[Work task]
What does the text about New International Track & Field below say on these points?
1. Which company created the game's super-deformed characters?
2. On what device does the possessed player do the vicious twisting and scratching?
3. From which decade is the game that is being updated?

[Text segment]
There are few games as eager to please as New International Track & Field. A cursory glance wouldn’t reveal the level of fan service involved, but it would be enough to interest you. Sporting a unique mixture 8-bit crowds and super-deformed characters created by Udon – the company behind the recent Street Fighter, which would also explain some of the similarities – the game is certainly eye-catching. The vicious twisting and scratching on the DS by the possessed player would also guarantee a peak in anyone’s curiosity. But in the end, it is exactly what you would expect from an update of a 1980s game: modern production values and upgraded controls. And that’s not really a bad thing.

[Exercise data]
| crystal | space group | method | room-temperature resistivity [uOhm cm] |
|---|---|---|---|
| CoPd5 | P-62m | ML-DFT (PBEsol) | 7.9 |
| TiCr₃Ga₂C₂ | P3m1, trigonal | ML-r2SCAN meta-GGA | 55 |
| Ti₁₉Re₃Mo₂N₁₆ | P4̄m2, tetragonal | ML-r2SCAN meta-GGA | 36.1 |
| Ca₂Pd₂Al | Fdd2, orthorhombic | ML-r2SCAN meta-GGA | 45.8 |
| Sr₄Cd₃Tl | C2, monoclinic | ML-DFT (PBEsol) | 62 |
| Hf₃ZrNb₈ | R3m, rhombohedral | ML-r2SCAN meta-GGA | 94 |
| CrB₄ | P4/mbm, tetragonal | ML-r2SCAN meta-GGA | 17.4 |
| TiGa₃ | Pm3̄m, cubic | ML-r2SCAN meta-GGA | 17.2 |
| SmAg2Si2 | I4/mmm | ML-r2SCAN meta-GGA | 12.0 |
| CuSc2S4 | Fd-3m | ML-r2SCAN meta-GGA | 58 |
| Pa₄N₅ | I4/m, tetragonal | ML-DFT (PBEsol) | 43.9 |
| Li₂Cd₅ | C2/c, monoclinic | ML-PBEsol with spin–orbit coupling | 11.7 |
| Hf₃MoFe₂ | Cmmm, orthorhombic | ML-r2SCAN meta-GGA | 23.3 |
| SrNi₂ | Immm, orthorhombic | ML-PBEsol with spin–orbit coupling | 18.2 |
| KThCu₂P₂ | P3̄m1, trigonal | ML-r2SCAN meta-GGA | 48 |
| MnGe₄ | I4/m, tetragonal | ML-DFT (PBEsol) | 49 |
| Lu₂BC₂ | I4/mmm, tetragonal | ML-r2SCAN meta-GGA | 21.7 |
| Ta₂AlN | P6₃/mmc, hexagonal | ML-PBEsol with spin–orbit coupling | 20.9 |
| ErAl | Pm3̄m, cubic | ML-r2SCAN meta-GGA | 19.3 |
| Ti₃Ta₃Sn₂ | R32, rhombohedral | ML-r2SCAN meta-GGA | 138 |
| TiCu₂Bi | F4̄3m, cubic | ML-r2SCAN meta-GGA | 54 |
| BaPdGa₃ | I4mm, tetragonal | ML-PBEsol with spin–orbit coupling | 27.3 |
| Zr₄Al₃ | P6/mmm, hexagonal | ML-r2SCAN meta-GGA | 21.2 |
| La₂Ni₂Ga | Immm, orthorhombic | ML-r2SCAN meta-GGA | 81 |
| Li₃Ag₃As₂Se₈ | P3̄1m, trigonal | ML-r2SCAN meta-GGA | 91 |
| MgTi₂V₂N₃ | P3̄, trigonal | ML-DFT (PBEsol) | 53 |
| SrZn₃ | P2₁, monoclinic | ML-DFT (PBEsol) | 47 |
| PdAu₂Sn₂ | Cm, monoclinic | ML-r2SCAN meta-GGA | 17.4 |
| MnVCr₆N₄ | P6̄, hexagonal | ML-r2SCAN meta-GGA | 63 |
| Hf2Ti4NbN6 | P4mm | ML-r2SCAN meta-GGA | 31.9 |
| Ti₁₅Al₃In₁₁Sn₇ | Pmm2, orthorhombic | ML-r2SCAN meta-GGA | 56 |
| YScPd2 | C2/m | ML-r2SCAN meta-GGA | 23.8 |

A fitted model's guesses for real and hypothetical materials (not simulated directly):

[ML-r2SCAN+rVV10] Pd(100) deposited on YTaO₄(001) (remark: this method failed a lab check): work of separation = 1.25 J/m2
[ML-r2SCAN, quasi-harmonic to first order] orthorhombic ordered Si₀.₅Sn₀.₂₅Ge₀.₂₅ [Immm]: direction-averaged linear expansion coefficient αL(300 K) computed with the r2SCAN functional = 5.4 ppm/°C
[ML-r2SCAN with HSE06 band edges] β-Ga₂O₃(001) contacted by Gd₃Si₅ (remark: this method failed a lab check; 4f levels left out): n-SBH = -0.08 eV
[ML-r2SCAN+rVV10 with HSE06 band edges] AlGaAs₂(100) [zincblende (110)] deposited on BaSrTi₂O₆(110) [perovskite (100)]: hole barrier from AlGaAs₂ into BaSrTi₂O₆ = 2.89 eV
[ML-DFT-r2SCAN] amorphous Hf87Lu13 oxynitride with 13% N (remark: a learned potential made the glass): ε(0) = 20.3
[ML-DFT-r2SCAN] orthorhombic Ca₃LaPd₄ [Amm2]: Drude plasma energy ħΩ_p = 3.42 eV
[ML-DFT-r2SCAN] triclinic C₂₆H₄₀O₂ [P-1]: ion-clamped dielectric constant = 2.59
[ML-DFT-r2SCAN] rhombohedral CuIn₂Na₂ [R-3m]: estimated band gap Eg = 0.00 eV
[ML-r2SCAN+U and HSE06] rhombohedral NiO₈SrTe₂ [R-3]: static k value = 13.4
[ML-DFT-r2SCAN] ZnO(000-1) contacted by YGa₆: energy per unit interface area = -1.23 J/m2
[ML-r2SCAN+rVV10 with HSE06 band edges] Y₂SiO₅(10-1) deposited on Y₂Si₂O₇(110): hole barrier from Y₂SiO₅ into Y₂Si₂O₇ = 0.14 eV
[ML-DFT-r2SCAN] orthorhombic BaGe₂Li [Pnma]: estimated band gap Eg = 0.00 eV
SrCa3As6P2 (P63mc) / ML-PBEsol+SOC / phonon-limited resistivity at 300 K 61 μΩ cm
HfPd6In (P4/mmm) / ML-r2SCAN / phonon-limited resistivity at 300 K 12.9 μΩ cm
Formula; Theory; Remark; Electron barrier from the first layer into the second [eV]
junction between In0.375Ga0.625As0.8125Sb0.1875 and InxGa1−xAs (x = 0.625) (substrate: GaAs(001)); ML-HSE06 + spin-orbit coupling; this method failed a lab check; -0.20
junction between InAs and InxAl1−xAs (x = 0.625) (substrate: InP(001)); ML-HSE06 + spin-orbit coupling; this method failed a lab check; 0.53
In0.3125Al0.6875N/ZnO on In0.375Ga0.625N(0001); ML-HSE06 + spin-orbit coupling; this method failed a lab check; -0.30
junction between ZnS0.3125Se0.5Te0.1875 and GaAs1−xSbx (x = 0.4375) (substrate: ZnSe(001)); ML-HSE06 + spin-orbit coupling; this method failed a lab check; -0.01
GaSb/In0.625Al0.375As0.75Sb0.25 on InAs(001); ML-HSE06 + spin-orbit coupling; this method failed a lab check; -0.40
junction between InxGa1−xAs (x = 0.375) and AlAs1−xPx (x = 0.5625) (substrate: In0.125Ga0.875As(001)); ML-HSE06 + spin-orbit coupling; this method failed a lab check; 0.21
junction between AlxGa1−xP (x = 0.625) and GaAs1−xSbx (x = 0.5625) (substrate: InP(001)); ML-HSE06 + spin-orbit coupling; this method failed a lab check; 0.20
junction between InAs1−xSbx (x = 0.1875) and InxGa1−xSb (x = 0.25) (substrate: InP(001)); ML-HSE06 + spin-orbit coupling; this method failed a lab check; 0.84
junction between InxGa1−xAs (x = 0.5) and MgS1−xSex (x = 0.75) (substrate: GaP0.25Sb0.75(110)); ML-HSE06 + spin-orbit coupling; this method failed a lab check; 1.07
junction between In0.125Ga0.875P0.75Sb0.25 and Al0.1875Ga0.8125As0.8125P0.1875 (substrate: GaAs0.5P0.5(001)); ML-HSE06 + spin-orbit coupling; this method failed a lab check; 0.04
Al0.625Ga0.375As0.3125P0.6875/In0.1875Al0.8125As0.125P0.875 on GaP(001); ML-HSE06 + spin-orbit coupling; this method failed a lab check; -0.17
junction between ZnS1−xSex (x = 0.625) and AlP (substrate: GaAs(001)); ML-HSE06 + spin-orbit coupling; this method failed a lab check; -0.32
junction between InxGa1−xAs (x = 0.625) and CdxMg1−xS (x = 0.875) (substrate: InP(001)); ML-HSE06 + spin-orbit coupling; this method failed a lab check; 0.29
junction between InP1−xSbx (x = 0.1875) and CdTe (substrate: InAs(001)); ML-HSE06 + spin-orbit coupling; this method failed a lab check; 0.66
junction between InxAl1−xP (x = 0.625) and GaAs1−xSbx (x = 0.375) (substrate: GaP(110)); ML-HSE06 + spin-orbit coupling; this method failed a lab check; 0.09
junction between In0.375Al0.125Ga0.5As0.9375Sb0.0625 and MgS1−xSex (x = 0.8125) (substrate: InP(001)); ML-HSE06 + spin-orbit coupling; this method failed a lab check; 0.83
junction between Ge and GaP1−xSbx (x = 0.9375) (substrate: In0.25Al0.75As(001)); ML-HSE06 + spin-orbit coupling; this method failed a lab check; 0.41
junction between ZnS1−xTex (x = 0.625) and Hg0.1875Zn0.8125S0.6875Se0.125Te0.1875 (substrate: InP(110)); ML-HSE06 + spin-orbit coupling; this method failed a lab check; -0.71
junction between InxGa1−xAs (x = 0.25) and AlxGa1−xAs (x = 0.25) (substrate: InP(001)); ML-HSE06 + spin-orbit coupling; this method failed a lab check; 0.37
junction between GaAs and InxAl1−xP (x = 0.875) (substrate: In0.25Ga0.75As(001)); ML-HSE06 + spin-orbit coupling; this method failed a lab check; 0.14
junction between Si1−xGex (x = 0.65625) and Si1−xGex (x = 0.84375) (substrate: Si(110)); ML-HSE06 + spin-orbit coupling; this method failed a lab check; 0.01
junction between ZnxCd1−xSe (x = 0.6875) and ZnS0.0625Se0.4375Te0.5 (substrate: Zn0.75Cd0.25Se(001)); ML-HSE06 + spin-orbit coupling; this method failed a lab check; 0.63
In0.25Ga0.75As0.125Sb0.875/Al0.5Ga0.5As0.3125Sb0.6875 on GaSb(001); ML-HSE06 + spin-orbit coupling; this method failed a lab check; 0.41
junction between In0.1875Al0.25Ga0.5625As0.375P0.625 and In0.4375Al0.3125Ga0.25As0.25P0.75 (substrate: GaAs(001)); ML-HSE06 + spin-orbit coupling; this method failed a lab check; -0.02
junction between GaAs1−xSbx (x = 0.625) and Al0.25Ga0.75As0.5Sb0.5 (substrate: GaSb(001)); ML-HSE06 + spin-orbit coupling; this method failed a lab check; 0.18
In0.5Ga0.5As/Al0.75Ga0.25As0.9375P0.0625 on In0.25Al0.75As(001); ML-HSE06 + spin-orbit coupling; this method failed a lab check; 0.61
junction between GaAs1−xSbx (x = 0.75) and In0.0625Al0.9375As0.0625Sb0.9375 (substrate: InP(001)); ML-HSE06 + spin-orbit coupling; this method failed a lab check; 0.18
junction between In0.5Al0.5As0.0625P0.9375 and AlxGa1−xAs (x = 0.625) (substrate: Ge(110)); ML-HSE06 + spin-orbit coupling; this method failed a lab check; 0.17
junction between In0.25Ga0.75As0.3125Sb0.6875 and InAs (substrate: In0.875Al0.125As(001)); ML-HSE06 + spin-orbit coupling; this method failed a lab check; -0.55
junction between InAs1−xPx (x = 0.875) and CdS1−xSex (x = 0.375) (substrate: AlAs0.25Sb0.75(001)); ML-HSE06 + spin-orbit coupling; this method failed a lab check; -0.08
CdS/InP0.375Sb0.625 on GaSb(110); ML-HSE06 + spin-orbit coupling; this method failed a lab check; 0.25
Hg0.1875Zn0.8125S0.9375Se0.0625/MgS0.75Se0.125Te0.125 on GaAs(001); ML-HSE06 + spin-orbit coupling; this method failed a lab check; 0.90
# Machine-learning estimates (not first-principles results)

Within ML-DFT-r2SCAN, the HfO<sub>2</sub>/crystalline Ga<sub>3</sub>Ta interface (remark: a learned potential made the glass; this method failed a lab check) is found to have an effective workfunction Φ<sub>eff</sub> of 4.0 eV.
monoclinic Cs<sub>3</sub>La<sub>2</sub>AcSe<sub>6</sub> [C2/m] was studied in ML-r2SCAN+rVV10, where its m<sub>h</sub> equals 1.3 mₑ.
Within ML-DFT-HSE06, orthorhombic GeOF<sub>2</sub> [Pca2<sub>1</sub>] is found to have an estimated band gap of 6.2 eV.
Phosphorus on the sulfur site in rhombohedral SnS<sub>2</sub> [R-3m] was studied in ML-DFT-HSE06 (remark: further charges may be stable), where its E(+1/0) - E<sub>VBM</sub> equals 1.1 eV.
trigonal ScCu<sub>3</sub>Al<sub>8</sub> [P3m1] was studied in ML-DFT-r2SCAN, where its modulus of rigidity equals 61 GPa.
BaSb<sub>2</sub>O<sub>6</sub>(10-11)/InTaO<sub>4</sub>(010) was studied in ML-r2SCAN+rVV10 (remark: this method failed a lab check), where its W<sub>sep</sub> equals 1.2 J m⁻².
Within ML-r2SCAN+rVV10, trigonal BaCe<sub>2</sub>Zn<sub>3</sub>Co<sub>4</sub>S<sub>11</sub> [P3] is found to have a direction-averaged coefficient of linear thermal expansion (CLTE) at 300 K of 9 ×10⁻⁶ K⁻¹.
Within ML-r2SCAN+rVV10, orthorhombic La<sub>2</sub>BiCuTe<sub>5</sub> [Cmc2<sub>1</sub>] is found to have a m<sub>h</sub> of 0.6 mₑ.
Within ML-DFT-r2SCAN, CaSc2Ga [Cmcm] is found to have a B<sub>0</sub> of 46 GPa.
Within ML-DFT-HSE06, K2OsO4 [P-1] is found to have an estimated band gap of 2.5 eV.
rhombohedral InGa(BO<sub>3</sub>)<sub>2</sub> [R-3] was studied in ML-DFT-HSE06, where its estimated band gap equals 5.5 eV.
Within ML-r2SCAN+rVV10, a-Ag<sub>10</sub>As<sub>33</sub>S<sub>57</sub> (remark: a learned potential made the glass) is found to have a formation energy E<sub>f</sub> of 0.0 eV atom⁻¹.
Within ML-r2SCAN+rVV10, SrB15 [P-1] is found to have an estimated band gap of 0.0 eV.
Within ML-DFT-r2SCAN, Ca in dilute solid solution in body-centered cubic Ta is found to have an enthalpy of solution from the pure element of 3.0 eV.
hexagonal CsCuBaF<sub>5</sub> [P-6] was studied in ML-r2SCAN+U, where its m<sub>h</sub> equals 16 mₑ.
Within ML-r2SCAN+U, orthorhombic LiMnSbO<sub>4</sub> [Pnma] (remark: without LO-TO splitting) is found to have a highest-frequency Γ mode without LO–TO splitting of 770 cm⁻¹.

[Exercise answer]
1. Udon.
2. The DS.
3. The 1980s.